Eddy Barrow, the Chairman for Ashford Ukip, told Blasting News that the EU's intention from the very beginning was to create a federal superstate. Throughout the late 90s and 2000s, UKIP has been laughed off as a fringe movement and a bunch of paranoid Eurosceptics intent on isolating Britain's place in the world. David Cameron dismissed them as fruitcakes. Tony Blair tried to outwit Nigel Farage at a European Parliament debate in 2005.

"They were right about the EU from the very beginning"

The truth of the matter is, all Brexiteers, regardless of political convictions, owe UKIP a debt of gratitude.

They have brought Brexit to life to a greater extent than arch-Eurosceptics like John Redwood and Katie Hoey did in the Conservative and Labour parties respectively prior to the EU Referendum. They have achieved their ultimate goal. They were right about the EU from the very beginning. What's worse is that former Tory prime ministers Harold Macmillan and Ted Heath knew about Brussels' intentions and hid them from the British people.
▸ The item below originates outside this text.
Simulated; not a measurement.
{"formula": "Hf6Ru5Rh", "space_group": "Immm", "property": "orbital make-up of the electronic states", "method": {"name": "r²SCAN, with Löwdin's projections of the states", "program": "our DFT code", "known_error": "In our tests on 61 crystals, our DFT code and VASP agreed within 0.05 eV on a centre and 1 point on a share nine times in ten, but another choice of orbitals often changes a share by 10 to 60% of itself, and typically moves a centre by 0.1 eV, or by 0.3 for an early metal's d and 0.7 for a metal's p."}, "notes": ["Our DFT code projects the states on free atoms' orbitals, made orthogonal by Löwdin's method, and our own script averages over energy, so counts and shares are approximate.", "A shell's centre is the mean energy of the middle 80% of its filled states, over all its element's atoms, and its marks are the means around their 10% and 90% points. Its count includes its share of the bonds, so a formally empty shell has one too.", "Energies are from the Fermi level, and states are counted down to −12 eV, or −17 for Hf 5d. A shell may have gaps between its marks, so its centre is a mean and needn't be a level. Weight in a distant band can pull a mark far out, and the centre too.", "Densities of states are of both spins, and are converged to about 5%, except beside narrow peaks and in dips. Those at the Fermi level are averaged over about 0.1 eV, so beside a steep edge they take in its tail.", "The rest of the states lies in shells that aren't named, such as most elements' outer s, or in no orbital, as between the atoms. Most metals' empty p shells aren't projected on, so their neighbours' counts and shares take in part of that weight.", "These states are calculated without spin–orbit coupling, which would split Hf 5d."], "values": {"filled_shells": {"Hf 5d": {"electrons_per_atom": 2.8, "centre_eV": -3.32, "lower_mark_eV": -5.1, "upper_mark_eV": -1.3}, "Ru 4d": {"electrons_per_atom": 7.4, "centre_eV": -3.1, "lower_mark_eV": -4.7, "upper_mark_eV": -1.8}, "Rh 4d": {"electrons_per_atom": 8.3, "centre_eV": -3.66, "lower_mark_eV": -5.0, "upper_mark_eV": -2.1}}, "states_at_the_fermi_level_per_eV_per_atom": 0.37, "mean_states_per_eV_per_atom_in_ranges_from_the_fermi_level": {"−1.5 to 0 eV": 0.27, "−0.3 to 0 eV": 0.28, "0 to 0.3 eV": 0.55, "0 to 1.5 eV": 0.94}, "shares_at_the_fermi_level_percent": {"Hf 5d": 41, "Ru 4d": 35, "Rh 4d": 13, "the rest": 12}, "states_at_the_fermi_level_per_eV_per_atom_of_its_element": {"Hf 5d": 0.3, "Ru 4d": 0.31, "Rh 4d": 0.56}}, "structure": {"cell": {"a": 4.565, "b": 6.49, "c": 13.689}, "sites": [["Hf", "4g", 0, 0.2477, 0], ["Hf", "8l", 0, 0.2511, 0.3328], ["Ru", "2b", 0, 0.5, 0.5], ["Ru", "4i", 0, 0, 0.1665], ["Ru", "4j", 0.5, 0, 0.3336], ["Rh", "2c", 0.5, 0.5, 0]], "relaxed_in": "r²SCAN", "starting_structure": "a calculated one from the Alexandria database"}, "ground_state": {"method": "r²SCAN", "program": "our DFT code", "energy_above_hull_meV_per_atom": 17, "magnetic_order": "none"}, "notes_on_the_results": {"notes": ["Within 1.5 eV of the Fermi level the density of states, per eV and atom and averaged over about 0.1 eV, is highest (1.39) at the upper end of that range. Within 1.5 eV of the Fermi level it is lowest (0.18) at −0.35 eV."]}, "run_times": {"this_property": ["Our DFT code, r²SCAN single point with density of states (12 atoms, 8×8×8 k-mesh, 15×15×15 k-mesh for the density of states): 64 s on 16 vCPUs (AMD EPYC)."]}}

Heath and Macmillan informed the British people that the EEC was central to their economic growth. In 1973, growth was at 7.4 per cent, a figure we have not witnessed at all this decade. The UK economy grew in the 80s and 90s because of reforms the then Conservative government enacted.

It had nothing to do with the EU. When Macmillan took office in 1959, growth stood at 6 per cent.

"Why did the UK need to join?"

Charles de Gaulle had the right idea from the very beginning, hence why he vetoed Macmillan's attempt to join the EEC. He said Britain had trade links, democratic institutions and cheap Commonwealth food the rest of Western Europe did not have access to, so why did the UK need to join?

Macmillan, Heath and their closest advisers wanted a global government of regional federations all this time. They both wanted Britain to prevent France and Germany from dominating the EEC. If they both saw what the EU has become now, history must teach us that they failed in their aim. France wanted West Germany to be part of the EU to ensure the former could monitor the latter.

But since German reunification in 1991, Germany has become the more powerful country in this alliance, proving France no longer benefits from EU membership.

For these reasons, UKIP has made this country proud by bringing the single issue of Brexit to life. They are not fruitcakes. They are heroes. They deserve as much recognition as the Anti-Corn Law League, which persuaded Peel to end the hated Corn Laws that held Britain back. The Corn Law Repeal Act 1846 made the UK the wealthiest country in the world. Leaving the EU will create the same outcome.